During cross-examination, defense attorney Don West tried to show there was a lapse in what Surdyka saw. Defense attorneys contend Martin was on top of Zimmerman during the struggle, but after the neighborhood watch volunteer fired a shot, Zimmerman got on top of Martin.
West also challenged Surdyka about her belief that the cry for help was a boy’s voice, saying she was making an assumption about whose voice it was.
Jeannee Manalo testified after Surdyka that she believed Zimmerman was on top of Martin, saying he was the bigger of the two based on pictures she saw of Martin on television after the fight. Manalo also described hearing howling, but she couldn’t tell who it was coming from, and then a “help sound” a short time later.
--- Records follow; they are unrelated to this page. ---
compound; symmetry; system; functional; remark; result
aluminum arsenide; -; substitutional boron on the aluminum site, with the pure elements as reservoirs; HSE; not checked against measurements; "formation energy with Fermi level in mid gap 2.25 eV; most stable charge with Fermi level in mid gap 0.00 e; formation energy with Fermi level at valence band top (charge 0) 2.25 eV"
alpha-tellurium dioxide; -; substitutional silicon on the oxygen site; r²SCAN; this charge state isn't settled; "distance from the Si atom to its nearest neighbour, O (charge +4) 1.62 Å; displacement of the Si atom from the lattice site (charge +4) 1.71 Å; distance from the Si atom to its nearest neighbour, O (charge +1) 1.60 Å; displacement of the Si atom from the lattice site (charge +1) 1.88 Å; distance from the Si atom to its nearest neighbour, O (charge 0) 1.60 Å; displacement of the Si atom from the lattice site (charge 0) 1.91 Å"
baddeleyite-type hafnium oxide; -; V_O-mediated F_O diffusion, path: the lowest for long-range travel within one plane, charge +3; HSE; "the pair may not be bound; a rival form or path lies close; not checked against measurements"; "lowest principal value of the saddle's elastic dipole less the ground state's orientation average (positive if it expands the crystal) -8.8 eV; middle principal value of the saddle's elastic dipole less the ground state's orientation average (positive if it expands the crystal) -1.8 eV; highest principal value of the saddle's elastic dipole less the ground state's orientation average (positive if it expands the crystal) 2.8 eV"
low-density amorphous InGaZnO4 (5.53 g/cm³); -; O atom (bonded to 2 In and 1 Zn at 1.87 to 2.13 Å), defect-free, quenched sample 2; r²SCAN; "such values missed their lab check; a learned potential made the glass"; "quadrupole coupling C_Q of ¹⁷O 5.45 MHz; field-gradient asymmetry η 0.25"
TaN(001)/a-SiO2/TaN(001) (+4.0 O/nm²); -; "Si atom (bonded to 4 O at 1.61 to 1.65 Å; 5.5 Å into the amorphous SiO2 from the electrode's outer plane) in a stack"; r²SCAN ΔSCF; "atoms' shifts narrowly missed their lab check; one small model of the interface; the shift's zero is unsure by a few tenths of an eV; the frozen core made Si's shifts 12% too large in test molecules"; core-level Si 2p binding-energy shift (relative to the mean line 3 to 5.5 Å from the metal in the amorphous SiO2) 0.29 eV
reaction Ti(N(CH3)2)2Cl2* → Ti(CH3NCH2)(N(CH3)2)Cl2* + H* on Al-terminated γ-TiAl(110); -; -; r²SCAN+rVV10//rev-vdW-DF2; "the same calculation in rev-vdW-DF2 missed its lab check; the slab's lower magnetic state isn't used"; "activation barrier from the adsorbed reactant 1.41 eV; energy of the transition state relative to the gas-phase reactant -1.10 eV"
platinum silicide; Pnma, No. 62; (101) surface plane, outer planes as cut: Pt/Pt/Si/Si at depths of 0.0/0.1/0.2/0.9 Å, axes: 5.7 × 3.6 × 6.0 Å; r²SCAN+rVV10//rev-vdW-DF2; not checked against measurements; surface energy 1.7 J/m²
otherwise H-terminated Si(001)-(2×1); -; "reaction Si3H8(g) → SiH(SiH3)2* + H* (dissociative adsorption; SiH(SiH3)2 goes to the Ge atom and H to the Si atom) at the two atoms of one dimer (bare Si and bare Ge), 2.36 nm² cell"; rev-vdW-DF2//r²SCAN+rVV10; r2SCAN+rVV10 missed its lab check on barriers; "activation barrier (from the adsorbed state) 0.34 eV; transition-state energy (relative to the separated reactants) -0.25 eV; reverse barrier 1.90 eV; overall barrier (largest rise from any state to a later one) 0.34 eV"
a single Rh adatom on two layers of pseudomorphic Co on Rh(111); -; -; GGA-PBEsol; "it's partly embedded in the top layer; the added element's arrangement is assumed"; "distance to the nearest Co atom (at its lowest site) 2.30 Å; height above the clean surface's outermost atom (at its lowest site) 0.92 Å; Bader charge (at its lowest site) -0.35 e; magnitude of its Hirshfeld spin moment (at its lowest site) 0.94 μB"
the reaction SiHI* → SiH* + I* on Ni-terminated δ-Ni2Si(100) (axes b < a < c); -; -; harmonic transition-state theory on rev-vdW-DF2; this method missed its lab check on barriers; "log10 of the forward rate constant in s⁻¹ (200 °C) 8.7; log10 of the forward rate constant in s⁻¹ (300 °C) 9.4; log10 of the forward rate constant in s⁻¹ (400 °C) 9.8; log10 of the backward rate constant in s⁻¹ (300 °C, per site at unit coverages) 6.3"
amorphous oxide with a metal composition of In:Ga:Zn = 10:1:1; -; "O atom (of a hydroxyl; neighbours Zn at 2.13 Å (which has 5 O), In at 2.20 Å (6 O), In at 2.28 Å (5 O); H at 1.003 Å; 1.0 Å from the defect) at interstitial H (charge +1; as a hydroxyl; nearest metals Zn at 2.4 Å, In at 2.6 Å, Ga at 2.6 Å, In at 2.7 Å and In at 2.8 Å)"; r²SCAN with half a core hole; "such values missed their lab check; a learned potential made the glass"; "shift of the onset of the O K-edge absorption (relative to the same atom without the defect) 1.71 eV; shift of the centroid of the O K-edge absorption (relative to the same atom without the defect) 1.40 eV"
dissociative electron attachment to gas-phase AsH2 yielding AsH⁻ + H; -; -; PBE0-D3(BJ)//ωB97X-D3(BJ); not checked against measurements; thermochemical threshold energy at 0 K 1.85 eV
pristine (100) surface of TiN; -; "reaction MoF6 → MoF5* + F* at a full inhibitor layer of aniline (bound by aniline → C6H6N* + ½ H2; 4.5 per nm²), less one molecule per cell,, 1.78 nm² cell, gas at 10 Pa"; transition-state theory on optB88-vdW//r²SCAN+rVV10; "not checked against measurements; from a constrained structure, not a true saddle; the adsorbed precursor is ionized, so this holds only at about one per cell; the rate leaves out the wait in a deeper state, so may be far too fast; the top may be a constrained point on the way into the layer; with estimated vibrations"; "log10 of the net rate per site in s⁻¹, ignoring competing reactions (250 °C) 4.2; log10 of the net rate per site in s⁻¹, ignoring competing reactions (400 °C) 4.1; log10 of the net rate per site in s⁻¹, ignoring competing reactions (550 °C) 4.1"
gas-phase dissociative ionization e⁻ + Ti(OiPr)4 → Ti(OiPr)3 + OiPr⁺ (rearranged) + 2 e⁻; -; -; B2GP-PLYP-D3(BJ)//ωB97X-D3(BJ); not checked against measurements; thermochemical threshold energy at 0 K 9.95 eV
Zr5Ge3; P6_3/mcm, No. 193; r2SCAN structure; r²SCAN + SOC + Boltzmann transport with a constant mean free path; the same calculation in r2SCAN missed its lab check; "ordinary weak-field Hall coefficient at 295 K (negative if electron-like) (field along a) -1.77 ×10⁻¹⁰ m³/C; ordinary weak-field Hall coefficient at 295 K (negative if electron-like) (field along c) 9.45 ×10⁻¹⁰ m³/C; ordinary weak-field Hall coefficient at 295 K (negative if electron-like) (averaged over directions) 1.97 ×10⁻¹⁰ m³/C"
amorphous oxide with a metal composition of In:Ga:Zn = 1:3:6; -; "In atom (neighbours O at 2.06, 2.08, 2.14, 2.23, 2.30 and 2.32 Å; nearest metal Zn at 3.01 Å; 4.32 Å from the defect) at an O vacancy holding two H (charge +1; as two H on metals; the missing O was bonded to 4 Zn; nearest metals Zn at 1.8 Å, Zn at 2.1 Å, Zn at 2.5 Å, Zn at 2.8 Å and Ga at 3.4 Å)"; r²SCAN; "a learned potential made the glass; the structure isn't a minimum in HSE06; this method's Ga and In couplings were 30 to 70% too small in two measured radicals; the isotropic part lacks core polarization; this form is never the stable one in HSE06"; "isotropic ¹¹⁵In hyperfine coupling -88.0 MHz; principal ¹¹⁵In hyperfine value (smallest in size) -84.0 MHz; principal ¹¹⁵In hyperfine value (middle in size) -89.0 MHz; principal ¹¹⁵In hyperfine value (largest in size) -90.0 MHz"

Under cross-examination, defense attorney Mark O’Mara asked why she had never mentioned her belief that Zimmerman was on top in previous police interviews. He also got her to concede that her perception of Martin’s size was based on five-year-old photos she had seen of him on television that showed a younger and smaller Martin.
Martin’s parents have said they believe the cries for help captured on 911 calls made by Zimmerman’s neighbors came from their son, while Zimmerman’s father has said he believes the cries belong to his son. Both prosecutors and defense attorneys believe they could show whether Zimmerman or Martin was the aggressor in the encounter. Defense attorneys successfully argued against allowing prosecution experts who claimed the cries belonged to Martin.
Before the February 2012 shooting, Zimmerman had made about a half dozen calls to a nonemergency police number to report suspicious characters in his neighborhood. Judge Debra Nelson on Wednesday ruled that they could be played for jurors.
Prosecutors had argued that the police dispatch calls were central to their case that Zimmerman committed second-degree murder since they showed his state of mind. He was increasingly frustrated with repeated burglaries and had reached a breaking point the night he shot the unarmed teenager, prosecutors say.
Defense attorneys argued that the calls were irrelevant and that nothing matters but the seven or eight minutes before Zimmerman fired the deadly shot into Martin’s chest.
Seven of the nine jurors and alternates scribbled attentively on their notepads as the calls were played.